_Document text:_

== Segment start ==

Even we’d agree that this isn’t necessarily a terrible thing. The fact of the matter is, often when you’re hiring a private eye, it’s because a situation has progressed beyond your ability to manage it satisfactorily on your own. But really, when used appropriately, it’s no different to hiring any other sort of professional. If your toilet broke, you wouldn’t lie awake at night wondering how you were going to manage going to the bathroom from now on – you’d hire a plumber. Far better to call in an expert, and there’s no more shame in admitting you need the help of a professional investigator than there is in admitting you’re not the world’s foremost authority on u-bends. Consider the following reasons you might want to hire a private detective to investigate your partner or ex:

 

1. You’re being blackmailed by them.

 

It’s not unheard of for people within relationships to be blackmailing or threatening each other, but let’s focus for the moment on the sort of ugliness that can transpire in the fall-out of a dying or dead relationship.

 

This sort of stuff isn’t exactly new. In one of his classic short stories, Sir Arthur Conan Doyle had Sherlock Holmes take on a case for the King of Bohemia, who was being blackmailed with love letters and a photograph by a former lover. That was set over a hundred years ago, but lovers have been threatening and blackmailing each other since Adam and Lilith. The modern day equivalent of the King of Bohemia’s problem might be those nude selfies you took of yourself and sent to your mistress. Being faced with blackmail, especially when the source of said blackmailing won’t identify themselves, can be quite overwhelming – what makes for an intriguing plot in a mystery story can destroy lives in reality – and it can feel like you have no one to turn to. How many people are involved? What evidence might be helpful to secure in order to make a conviction? How should I respond? It’s a good time to call a PI and see what they can do.

== Segment end ==

List every person or character that the text about hiring a private detective mentions by name or royal title, in order of first appearance.

_The data:_
== Segment start ==

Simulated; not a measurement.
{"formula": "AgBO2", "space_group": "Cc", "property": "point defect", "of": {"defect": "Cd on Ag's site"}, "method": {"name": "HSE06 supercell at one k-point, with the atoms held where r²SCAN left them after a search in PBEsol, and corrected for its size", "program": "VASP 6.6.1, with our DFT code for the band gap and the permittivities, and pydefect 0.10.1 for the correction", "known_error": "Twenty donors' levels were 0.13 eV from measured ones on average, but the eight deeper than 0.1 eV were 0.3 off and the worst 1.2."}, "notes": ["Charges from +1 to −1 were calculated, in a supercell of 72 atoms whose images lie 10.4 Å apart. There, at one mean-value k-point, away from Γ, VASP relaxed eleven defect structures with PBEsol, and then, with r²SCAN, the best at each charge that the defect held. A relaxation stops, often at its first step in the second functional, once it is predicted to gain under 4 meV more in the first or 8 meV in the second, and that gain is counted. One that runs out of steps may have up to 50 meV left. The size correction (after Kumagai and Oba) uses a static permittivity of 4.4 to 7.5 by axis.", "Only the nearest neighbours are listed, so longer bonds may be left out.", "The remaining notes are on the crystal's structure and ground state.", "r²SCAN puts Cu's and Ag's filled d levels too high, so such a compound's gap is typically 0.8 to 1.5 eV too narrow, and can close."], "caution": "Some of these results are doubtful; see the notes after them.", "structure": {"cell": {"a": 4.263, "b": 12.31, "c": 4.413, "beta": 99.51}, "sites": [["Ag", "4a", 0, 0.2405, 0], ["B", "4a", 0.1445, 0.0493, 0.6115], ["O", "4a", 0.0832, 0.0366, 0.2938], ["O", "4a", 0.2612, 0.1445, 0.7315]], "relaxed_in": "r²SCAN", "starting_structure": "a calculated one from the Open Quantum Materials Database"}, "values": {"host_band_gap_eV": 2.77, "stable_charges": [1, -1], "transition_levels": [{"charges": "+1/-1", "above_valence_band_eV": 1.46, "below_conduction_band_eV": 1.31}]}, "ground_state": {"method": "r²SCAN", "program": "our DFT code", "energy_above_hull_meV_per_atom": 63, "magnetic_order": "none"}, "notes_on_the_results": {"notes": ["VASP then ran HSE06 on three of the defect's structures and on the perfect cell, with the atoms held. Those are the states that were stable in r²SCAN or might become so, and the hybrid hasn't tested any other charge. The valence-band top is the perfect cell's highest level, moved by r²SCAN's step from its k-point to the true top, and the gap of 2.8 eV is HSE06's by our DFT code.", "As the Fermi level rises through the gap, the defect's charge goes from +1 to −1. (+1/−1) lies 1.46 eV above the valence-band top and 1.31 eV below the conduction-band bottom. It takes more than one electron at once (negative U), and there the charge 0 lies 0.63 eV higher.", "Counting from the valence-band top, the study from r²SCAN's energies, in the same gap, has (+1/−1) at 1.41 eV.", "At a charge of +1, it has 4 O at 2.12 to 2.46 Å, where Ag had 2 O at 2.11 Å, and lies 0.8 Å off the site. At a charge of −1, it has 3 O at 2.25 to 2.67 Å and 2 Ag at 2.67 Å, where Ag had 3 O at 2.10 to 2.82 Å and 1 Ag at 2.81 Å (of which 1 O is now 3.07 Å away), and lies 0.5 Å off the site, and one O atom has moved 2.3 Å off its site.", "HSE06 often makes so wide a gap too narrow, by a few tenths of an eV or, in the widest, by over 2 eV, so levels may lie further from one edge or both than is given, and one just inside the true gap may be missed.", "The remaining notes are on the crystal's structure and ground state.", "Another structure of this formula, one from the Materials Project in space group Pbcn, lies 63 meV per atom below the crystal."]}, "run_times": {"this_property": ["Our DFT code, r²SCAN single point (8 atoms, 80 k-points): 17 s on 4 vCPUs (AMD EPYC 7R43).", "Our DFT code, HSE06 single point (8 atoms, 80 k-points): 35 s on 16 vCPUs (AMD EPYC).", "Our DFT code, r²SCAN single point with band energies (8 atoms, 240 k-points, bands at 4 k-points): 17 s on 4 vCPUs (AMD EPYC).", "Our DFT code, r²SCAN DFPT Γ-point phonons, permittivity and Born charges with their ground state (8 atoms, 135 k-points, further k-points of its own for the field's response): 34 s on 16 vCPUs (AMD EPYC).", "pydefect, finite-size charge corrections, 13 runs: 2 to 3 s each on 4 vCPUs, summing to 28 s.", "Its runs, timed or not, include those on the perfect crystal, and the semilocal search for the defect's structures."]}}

== Segment end ==

_Exercise result:_ Sir Arthur Conan Doyle, Sherlock Holmes, the King of Bohemia, Adam, Lilith